• What to work on: Print all the records exactly, please.

BEGIN

At the r2SCAN-L level, RuCoSi (P4/nmm) shows a density of states N(E) averaged over approximately E_F ± 0.2 eV of 0.898 states/eV per atom, a spin polarisation near the Fermi level of 18.69 % and a maximum atom-resolved spin moment of 0.626 μ_B.
At the vdW-DF-cx level, Ca4BiTe2Br (Cmme) (remark: doubtful: it includes the strain energy of another functional's geometry) shows a configurational energy (I4/mmm ordering taken as zero) of 16.69 meV/atom.
At the CAM-B3LYP+SOC level, SrMgCr₂O₈ (I4̄m2) shows a theoretical band gap of 7.0 eV.
At the HSE06+D3(BJ) level, Li₂Al₂Se₃Te (Pm) shows a theoretical band gap of 1.3 eV.
At the MS-PBEl level, Pt₃Ni₃PdSi₂ (I4̄m2) (at 6 GPa) shows a V/N of 14 Å3/atom.
At the HSE06 level, Mg5HgSSe5 (R3) shows a V/N of 26 Å3/atom.
Experiment gives unstrained In4Te3 (Pnnm) a band gap of 0.46 eV. At the HSE06 level, tetraindium tritelluride (In₄Te₃) (Pnnm) (biaxially strained by -1.5% in the (100) plane) shows a theoretical minimum direct energy gap of 0.426 eV.
At the HSE06@PBE level, SnZnSSe (R3m) shows a theoretical band gap of 1.0 eV.
At the PBEsol level, copper molybdate (CuMoO₄) (C2/c) shows a theoretical band gap of 0.0 eV.
At the PBEsol level, Rh₂Pd₃Pt₃ (C222) shows a lowest Γ-point phonon frequency excluding acoustic modes (imaginary reported as negative) of 88.18 cm⁻¹.
When GaSe (R3m) is measured, the band gap is 2.0 eV. At the r2SCAN+rVV10 level, gamma-gallium selenide shows a theoretical minimum direct energy gap of 1.404 eV.
Measurements on Ca2SnO4 (Pbam) find a volume of 13.02 Å³/atom (diffraction). At the PET-OMAD-S (machine-learned potential) level, Ca2SnO4 (I4/mmm) shows a V/N of 14 Å3/atom.
At the HSE06+D3 level, C6H6AlIO2 (P-1) shows a theoretical minimum direct energy gap of 4.199 eV.
At the PET-OMat-S (machine-learned potential) level, Ba₃Fe₂PbO₉ (P3̄m1) shows a lowest Γ-point phonon frequency excluding acoustic modes (imaginary reported as negative) of 94.39 cm⁻¹.
According to EV93, Mg₇S₂Se₂Te₃ (R3m) has a theoretical band gap of 2.2 eV.
Experimentally, unstrained SiC (6H, P63mc) has a band gap of 3.0 eV (UV-Vis-NIR transmission). According to DD-RSH-CAM, 27H-silicon carbide (uniaxial strain ε = -0.5% along [112̄0]) has a theoretical band gap of 3.0 eV.
According to PBEsol, Sc₃Zr₃MnSb₂ (P6̄2m) has a unit-cell edge length a of 7.699 Å, a c of 3.702 Å, a density of 6.179 g cm⁻³, an average nearest-neighbour interatomic distance of 2.824 Å, a shortest Mn–neighbor distance in the first coordination shell of 2.600 Å and a longest center-to-vertex distance in the Mn coordination polyhedron of 2.600 Å.
At the HSE06 level, WRhNi₂ (I4/mmm) shows a theoretical band gap of 0.0 eV.
According to rev-vdW-DF2, Cd₄GeSiO₈ (P2/m) (+2.4% (010) biaxial strain, out-of-plane dimension fixed) has a strain energy per atom of 15.29 meV/atom and a direction-averaged in-plane stress σ_ip (positive for tension) of 8.205 GPa.
According to PET-OMat-S (machine-learned potential), Ta₂Nb₂AsP₇ (P1) has a V/N of 17 Å3/atom.
At the r2SCAN+D3(BJ) level, Si₂H₄O₂SSe (Pc) (remark: doubtful) shows an effective mass of electrons of 2.08 m_e.
According to BEEF-vdW, InGa₃AsBi₃ (Amm2) has a G_VRH of 15.72 GPa, an E_VRH of 40.82 GPa, a Poisson's ratio from the Hill-averaged bulk and shear moduli of 0.298, a longitudinal wave velocity of the polycrystalline aggregate of 2.935 km/s, a shear sound speed (polycrystalline) of 1.573 km/s and an elastic-constant Debye temperature T_D of 162.2 K.
According to r2SCAN+SOC, Ti2PtSiGe (I4/m) (remark: doubtful: it includes the strain energy of another functional's geometry) has a configurational energy (Pmc21 ordering taken as zero) of 9.523 meV/atom.
According to r2SCAN, Cs₂RuF₆ (Fm3̄m) has a maximum atom-resolved spin moment of 1.557 μ_B.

Computed values

We ran GGA-PBE on ordered W$_{0.5}$Mo$_{0.5}$O$_{3}$ (space group No. 85) ((001) in-plane biaxial strain of +1%) and found that its total energy per atom referenced to zero strain is 0.591 meV per atom and its average in-plane stress (tensile positive) is 1.039 GPa.

When PtH4 (space group I41md) (+2% biaxial strain in the (001) plane) is calculated with PET-OMAD-S (machine-learned potential), the total energy per atom referenced to zero strain is 1.176 meV per atom and the average in-plane stress (tensile positive) is 1.189 GPa.

We ran DFT-LDA on WTi$_{3}$O$_{8}$ (space group No. 12) ((001) in-plane biaxial strain of +2%) (remark: doubtful) and found that its total energy per atom referenced to zero strain is 7.219 meV per atom and its average in-plane stress (tensile positive) is 5.764 GPa.

We ran GGA-PBE on ordered In$_{0.5}$Ga$_{0.5}$P (space group No. 156) ((0001) in-plane biaxial strain of +1.6%) and found that its total energy per atom referenced to zero strain is 5.134 meV per atom and its average in-plane stress (tensile positive) is 2.193 GPa.

We ran GGA-PBE on InGaO$_{3}$ (space group No. 148) (under uniaxial strain of -3% in the [11-20] direction) and found that its total energy per atom referenced to zero strain is 6.625 meV per atom and its uniaxial stress (tension positive) is -5.812 GPa.

We ran PET-OMat-S (machine-learned potential) on ZrGeSi2O8 (space group P2/m) (+2% biaxial strain in the (100) plane, other dimensions held) and found that its total energy per atom referenced to zero strain is 13.21 meV per atom and its average in-plane stress (tensile positive) is 10.47 GPa.

When In2AsSb (space group C222) (-1.5% uniaxial strain along [100]) is calculated with PET-OMat-S (machine-learned potential), the total energy per atom referenced to zero strain is 2.719 meV per atom and the uniaxial stress (tension positive) is -2.245 GPa.

We ran SevenNet-0 (machine-learned potential) on ordered Ge$_{0.375}$Si$_{0.625}$ (space group No. 25) (+4.5% biaxial strain in (001), no Poisson relaxation) and found that its total energy per atom referenced to zero strain is 43.39 meV per atom and its average in-plane stress (tensile positive) is 6.502 GPa.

END

• Reply to the task:
At the r2SCAN-L level, RuCoSi (P4/nmm) shows a density of states N(E) averaged over approximately E_F ± 0.2 eV of 0.898 states/eV per atom, a spin polarisation near the Fermi level of 18.69 % and a maximum atom-resolved spin moment of 0.626 μ_B.
At the vdW-DF-cx level, Ca4BiTe2Br (Cmme) (remark: doubtful: it includes the strain energy of another functional's geometry) shows a configurational energy (I4/mmm ordering taken as zero) of 16.69 meV/atom.
At the CAM-B3LYP+SOC level, SrMgCr₂O₈ (I4̄m2) shows a theoretical band gap of 7.0 eV.
At the HSE06+D3(BJ) level, Li₂Al₂Se₃Te (Pm) shows a theoretical band gap of 1.3 eV.
At the MS-PBEl level, Pt₃Ni₃PdSi₂ (I4̄m2) (at 6 GPa) shows a V/N of 14 Å3/atom.
At the HSE06 level, Mg5HgSSe5 (R3) shows a V/N of 26 Å3/atom.
Experiment gives unstrained In4Te3 (Pnnm) a band gap of 0.46 eV. At the HSE06 level, tetraindium tritelluride (In₄Te₃) (Pnnm) (biaxially strained by -1.5% in the (100) plane) shows a theoretical minimum direct energy gap of 0.426 eV.
At the HSE06@PBE level, SnZnSSe (R3m) shows a theoretical band gap of 1.0 eV.
At the PBEsol level, copper molybdate (CuMoO₄) (C2/c) shows a theoretical band gap of 0.0 eV.
At the PBEsol level, Rh₂Pd₃Pt₃ (C222) shows a lowest Γ-point phonon frequency excluding acoustic modes (imaginary reported as negative) of 88.18 cm⁻¹.
When GaSe (R3m) is measured, the band gap is 2.0 eV. At the r2SCAN+rVV10 level, gamma-gallium selenide shows a theoretical minimum direct energy gap of 1.404 eV.
Measurements on Ca2SnO4 (Pbam) find a volume of 13.02 Å³/atom (diffraction). At the PET-OMAD-S (machine-learned potential) level, Ca2SnO4 (I4/mmm) shows a V/N of 14 Å3/atom.
At the HSE06+D3 level, C6H6AlIO2 (P-1) shows a theoretical minimum direct energy gap of 4.199 eV.
At the PET-OMat-S (machine-learned potential) level, Ba₃Fe₂PbO₉ (P3̄m1) shows a lowest Γ-point phonon frequency excluding acoustic modes (imaginary reported as negative) of 94.39 cm⁻¹.
According to EV93, Mg₇S₂Se₂Te₃ (R3m) has a theoretical band gap of 2.2 eV.
Experimentally, unstrained SiC (6H, P63mc) has a band gap of 3.0 eV (UV-Vis-NIR transmission). According to DD-RSH-CAM, 27H-silicon carbide (uniaxial strain ε = -0.5% along [112̄0]) has a theoretical band gap of 3.0 eV.
According to PBEsol, Sc₃Zr₃MnSb₂ (P6̄2m) has a unit-cell edge length a of 7.699 Å, a c of 3.702 Å, a density of 6.179 g cm⁻³, an average nearest-neighbour interatomic distance of 2.824 Å, a shortest Mn–neighbor distance in the first coordination shell of 2.600 Å and a longest center-to-vertex distance in the Mn coordination polyhedron of 2.600 Å.
At the HSE06 level, WRhNi₂ (I4/mmm) shows a theoretical band gap of 0.0 eV.
According to rev-vdW-DF2, Cd₄GeSiO₈ (P2/m) (+2.4% (010) biaxial strain, out-of-plane dimension fixed) has a strain energy per atom of 15.29 meV/atom and a direction-averaged in-plane stress σ_ip (positive for tension) of 8.205 GPa.
According to PET-OMat-S (machine-learned potential), Ta₂Nb₂AsP₇ (P1) has a V/N of 17 Å3/atom.
At the r2SCAN+D3(BJ) level, Si₂H₄O₂SSe (Pc) (remark: doubtful) shows an effective mass of electrons of 2.08 m_e.
According to BEEF-vdW, InGa₃AsBi₃ (Amm2) has a G_VRH of 15.72 GPa, an E_VRH of 40.82 GPa, a Poisson's ratio from the Hill-averaged bulk and shear moduli of 0.298, a longitudinal wave velocity of the polycrystalline aggregate of 2.935 km/s, a shear sound speed (polycrystalline) of 1.573 km/s and an elastic-constant Debye temperature T_D of 162.2 K.
According to r2SCAN+SOC, Ti2PtSiGe (I4/m) (remark: doubtful: it includes the strain energy of another functional's geometry) has a configurational energy (Pmc21 ordering taken as zero) of 9.523 meV/atom.
According to r2SCAN, Cs₂RuF₆ (Fm3̄m) has a maximum atom-resolved spin moment of 1.557 μ_B.

Computed values

We ran GGA-PBE on ordered W$_{0.5}$Mo$_{0.5}$O$_{3}$ (space group No. 85) ((001) in-plane biaxial strain of +1%) and found that its total energy per atom referenced to zero strain is 0.591 meV per atom and its average in-plane stress (tensile positive) is 1.039 GPa.

When PtH4 (space group I41md) (+2% biaxial strain in the (001) plane) is calculated with PET-OMAD-S (machine-learned potential), the total energy per atom referenced to zero strain is 1.176 meV per atom and the average in-plane stress (tensile positive) is 1.189 GPa.

We ran DFT-LDA on WTi$_{3}$O$_{8}$ (space group No. 12) ((001) in-plane biaxial strain of +2%) (remark: doubtful) and found that its total energy per atom referenced to zero strain is 7.219 meV per atom and its average in-plane stress (tensile positive) is 5.764 GPa.

We ran GGA-PBE on ordered In$_{0.5}$Ga$_{0.5}$P (space group No. 156) ((0001) in-plane biaxial strain of +1.6%) and found that its total energy per atom referenced to zero strain is 5.134 meV per atom and its average in-plane stress (tensile positive) is 2.193 GPa.

We ran GGA-PBE on InGaO$_{3}$ (space group No. 148) (under uniaxial strain of -3% in the [11-20] direction) and found that its total energy per atom referenced to zero strain is 6.625 meV per atom and its uniaxial stress (tension positive) is -5.812 GPa.

We ran PET-OMat-S (machine-learned potential) on ZrGeSi2O8 (space group P2/m) (+2% biaxial strain in the (100) plane, other dimensions held) and found that its total energy per atom referenced to zero strain is 13.21 meV per atom and its average in-plane stress (tensile positive) is 10.47 GPa.

When In2AsSb (space group C222) (-1.5% uniaxial strain along [100]) is calculated with PET-OMat-S (machine-learned potential), the total energy per atom referenced to zero strain is 2.719 meV per atom and the uniaxial stress (tension positive) is -2.245 GPa.

We ran SevenNet-0 (machine-learned potential) on ordered Ge$_{0.375}$Si$_{0.625}$ (space group No. 25) (+4.5% biaxial strain in (001), no Poisson relaxation) and found that its total energy per atom referenced to zero strain is 43.39 meV per atom and its average in-plane stress (tensile positive) is 6.502 GPa.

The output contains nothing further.